--- Instructions to follow ---
Output the listing below, all of it, exactly as given.

--- Information shown ---
-*-
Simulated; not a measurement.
{"formula": "YSc2MgPd4", "space_group": "R-3m", "property": "electric field gradients and quadrupole couplings", "method": {"name": "r²SCAN", "program": "our DFT code", "known_error": "In our tests on 74 crystals, 83 quadrupole couplings of various elements lay typically 10% from the measured ones, and within 25% four times in five, though small ones can be far off."}, "notes": ["The gradients are for atoms at rest. Vzz is the tensor's principal value of largest size. A coupling is the size of eQVzz/h, for the isotope's tabulated quadrupole moment Q (Stone, IAEA, INDC(NDS)-0833, 2021). A site's number counts its element's sites in the structure's order."], "caution": "Some of these results are doubtful; see the notes after them.", "structure": {"cell": {"a": 4.682, "c": 23.155}, "sites": [["Y", "3a", 0, 0, 0], ["Sc", "6c", 0, 0, 0.2436], ["Mg", "3b", 0, 0, 0.5], ["Pd", "6c", 0, 0, 0.1249], ["Pd", "6c", 0, 0, 0.3803]], "relaxed_in": "r²SCAN", "starting_structure": "a calculated one from the Alexandria database"}, "values": {"sites": {"Y": {"Vzz_1e21_V_per_m2": 0.46, "asymmetry": 0.0}, "Sc": {"Vzz_1e21_V_per_m2": 1.27, "asymmetry": 0.0, "Vzz_axis": "along c (towards a neighbouring Pd)", "isotope": "45Sc", "quadrupole_coupling_size_MHz": 6.75, "highest_NQR_line_MHz": 1.45}, "Mg": {"Vzz_1e21_V_per_m2": -0.38, "asymmetry": 0.0, "isotope": "25Mg", "quadrupole_coupling_size_MHz": 1.85, "highest_NQR_line_MHz": 0.555}, "Pd1": {"Vzz_1e21_V_per_m2": 6.15, "asymmetry": 0.0, "isotope": "105Pd", "quadrupole_coupling_size_MHz": 98.1, "highest_NQR_line_MHz": 29.4}, "Pd2": {"Vzz_1e21_V_per_m2": -4.09, "asymmetry": 0.0, "isotope": "105Pd", "quadrupole_coupling_size_MHz": 65.2, "highest_NQR_line_MHz": 19.6}}}, "ground_state": {"method": "r²SCAN", "program": "our DFT code", "energy_above_hull_meV_per_atom": 37, "magnetic_order": "none"}, "notes_on_the_results": {"notes": ["The gradient at Pd1 and Pd2 is what is left of large parts that cancel. In our repeats of gradients over 0.3 × 10²¹ V/m² that passed our other checks, our DFT code's and VASP's sizes differed by over a quarter at 3 of 36 sites of Pd and 12 of 55 of Pt.", "At Y, Mg, Pd1 and Pd2, a coarser mesh of k-points may change the gradient by up to a quarter, or by 0.04 × 10²¹ V/m² where it is small."]}, "run_times": {"this_property": ["Our DFT code, r²SCAN single point with electric field gradients, 2 runs (8 atoms): 8 s (2,916 k-points) and 18 s (1,372 k-points) on 16 vCPUs."]}}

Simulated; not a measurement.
{"formula": "Ag2CdSnSe2S2", "space_group": "Fmm2", "property": "Bader charges", "method": {"name": "r²SCAN+rVV10, with Bader's analysis of the density", "program": "our DFT code", "known_error": "In our tests on over 100 crystals, our DFT code's and VASP's mean charges of an element differed by 0.01 e in the median, and by about 0.3 e at most, in perchlorates, where our DFT code's match a calculation with all the electrons."}, "notes": ["A Bader charge is not an oxidation state: in a salt it's usually smaller, and in an alloy it also counts how the atoms share the space.", "Our own script averages the atoms' charges, and gives any maximum of the density on a bond between two like atoms of a non-metal or metalloid to those atoms.", "The values leave out spin–orbit coupling.", "The remaining notes are on the crystal's structure and ground state.", "The ground state's two gaps alone don't show whether spin–orbit coupling has inverted the bands.", "r²SCAN+rVV10 puts Cu's and Ag's filled d levels too high, so such a compound's gap is typically 0.6 to 1.1 eV too narrow, and can close."], "structure": {"cell": {"a": 8.15, "b": 8.374, "c": 12.09}, "sites": [["Ag", "8b", 0.25, 0.25, 0], ["Cd", "4a", 0, 0, 0.2307], ["Sn", "4a", 0, 0, 0.7364], ["Se", "8c", 0, 0.2444, 0.8605], ["S", "8d", 0.2376, 0, 0.6143]], "relaxed_in": "r²SCAN+rVV10", "starting_structure": "a calculated one from the Open Quantum Materials Database"}, "values": {"mean_charges_e": {"Ag": 0.38, "Cd": 0.88, "Sn": 1.43, "Se": -0.69, "S": -0.84}, "mean_basin_volumes_Å3": {"Ag": 22.9, "Cd": 21.3, "Sn": 20.2, "Se": 31.9, "S": 27.6}}, "ground_state": {"method": "r²SCAN+rVV10", "program": "our DFT code", "energy_above_hull_meV_per_atom": 24, "magnetic_order": "none"}, "run_times": {"this_property": ["Our DFT code, r²SCAN+rVV10 single point with Bader charges (8 atoms, 180 k-points): 16 s on 4 vCPUs (AMD EPYC)."]}}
-*-
--- Your response ---
Simulated; not a measurement.
{"formula": "YSc2MgPd4", "space_group": "R-3m", "property": "electric field gradients and quadrupole couplings", "method": {"name": "r²SCAN", "program": "our DFT code", "known_error": "In our tests on 74 crystals, 83 quadrupole couplings of various elements lay typically 10% from the measured ones, and within 25% four times in five, though small ones can be far off."}, "notes": ["The gradients are for atoms at rest. Vzz is the tensor's principal value of largest size. A coupling is the size of eQVzz/h, for the isotope's tabulated quadrupole moment Q (Stone, IAEA, INDC(NDS)-0833, 2021). A site's number counts its element's sites in the structure's order."], "caution": "Some of these results are doubtful; see the notes after them.", "structure": {"cell": {"a": 4.682, "c": 23.155}, "sites": [["Y", "3a", 0, 0, 0], ["Sc", "6c", 0, 0, 0.2436], ["Mg", "3b", 0, 0, 0.5], ["Pd", "6c", 0, 0, 0.1249], ["Pd", "6c", 0, 0, 0.3803]], "relaxed_in": "r²SCAN", "starting_structure": "a calculated one from the Alexandria database"}, "values": {"sites": {"Y": {"Vzz_1e21_V_per_m2": 0.46, "asymmetry": 0.0}, "Sc": {"Vzz_1e21_V_per_m2": 1.27, "asymmetry": 0.0, "Vzz_axis": "along c (towards a neighbouring Pd)", "isotope": "45Sc", "quadrupole_coupling_size_MHz": 6.75, "highest_NQR_line_MHz": 1.45}, "Mg": {"Vzz_1e21_V_per_m2": -0.38, "asymmetry": 0.0, "isotope": "25Mg", "quadrupole_coupling_size_MHz": 1.85, "highest_NQR_line_MHz": 0.555}, "Pd1": {"Vzz_1e21_V_per_m2": 6.15, "asymmetry": 0.0, "isotope": "105Pd", "quadrupole_coupling_size_MHz": 98.1, "highest_NQR_line_MHz": 29.4}, "Pd2": {"Vzz_1e21_V_per_m2": -4.09, "asymmetry": 0.0, "isotope": "105Pd", "quadrupole_coupling_size_MHz": 65.2, "highest_NQR_line_MHz": 19.6}}}, "ground_state": {"method": "r²SCAN", "program": "our DFT code", "energy_above_hull_meV_per_atom": 37, "magnetic_order": "none"}, "notes_on_the_results": {"notes": ["The gradient at Pd1 and Pd2 is what is left of large parts that cancel. In our repeats of gradients over 0.3 × 10²¹ V/m² that passed our other checks, our DFT code's and VASP's sizes differed by over a quarter at 3 of 36 sites of Pd and 12 of 55 of Pt.", "At Y, Mg, Pd1 and Pd2, a coarser mesh of k-points may change the gradient by up to a quarter, or by 0.04 × 10²¹ V/m² where it is small."]}, "run_times": {"this_property": ["Our DFT code, r²SCAN single point with electric field gradients, 2 runs (8 atoms): 8 s (2,916 k-points) and 18 s (1,372 k-points) on 16 vCPUs."]}}

Simulated; not a measurement.
{"formula": "Ag2CdSnSe2S2", "space_group": "Fmm2", "property": "Bader charges", "method": {"name": "r²SCAN+rVV10, with Bader's analysis of the density", "program": "our DFT code", "known_error": "In our tests on over 100 crystals, our DFT code's and VASP's mean charges of an element differed by 0.01 e in the median, and by about 0.3 e at most, in perchlorates, where our DFT code's match a calculation with all the electrons."}, "notes": ["A Bader charge is not an oxidation state: in a salt it's usually smaller, and in an alloy it also counts how the atoms share the space.", "Our own script averages the atoms' charges, and gives any maximum of the density on a bond between two like atoms of a non-metal or metalloid to those atoms.", "The values leave out spin–orbit coupling.", "The remaining notes are on the crystal's structure and ground state.", "The ground state's two gaps alone don't show whether spin–orbit coupling has inverted the bands.", "r²SCAN+rVV10 puts Cu's and Ag's filled d levels too high, so such a compound's gap is typically 0.6 to 1.1 eV too narrow, and can close."], "structure": {"cell": {"a": 8.15, "b": 8.374, "c": 12.09}, "sites": [["Ag", "8b", 0.25, 0.25, 0], ["Cd", "4a", 0, 0, 0.2307], ["Sn", "4a", 0, 0, 0.7364], ["Se", "8c", 0, 0.2444, 0.8605], ["S", "8d", 0.2376, 0, 0.6143]], "relaxed_in": "r²SCAN+rVV10", "starting_structure": "a calculated one from the Open Quantum Materials Database"}, "values": {"mean_charges_e": {"Ag": 0.38, "Cd": 0.88, "Sn": 1.43, "Se": -0.69, "S": -0.84}, "mean_basin_volumes_Å3": {"Ag": 22.9, "Cd": 21.3, "Sn": 20.2, "Se": 31.9, "S": 27.6}}, "ground_state": {"method": "r²SCAN+rVV10", "program": "our DFT code", "energy_above_hull_meV_per_atom": 24, "magnetic_order": "none"}, "run_times": {"this_property": ["Our DFT code, r²SCAN+rVV10 single point with Bader charges (8 atoms, 180 k-points): 16 s on 4 vCPUs (AMD EPYC)."]}}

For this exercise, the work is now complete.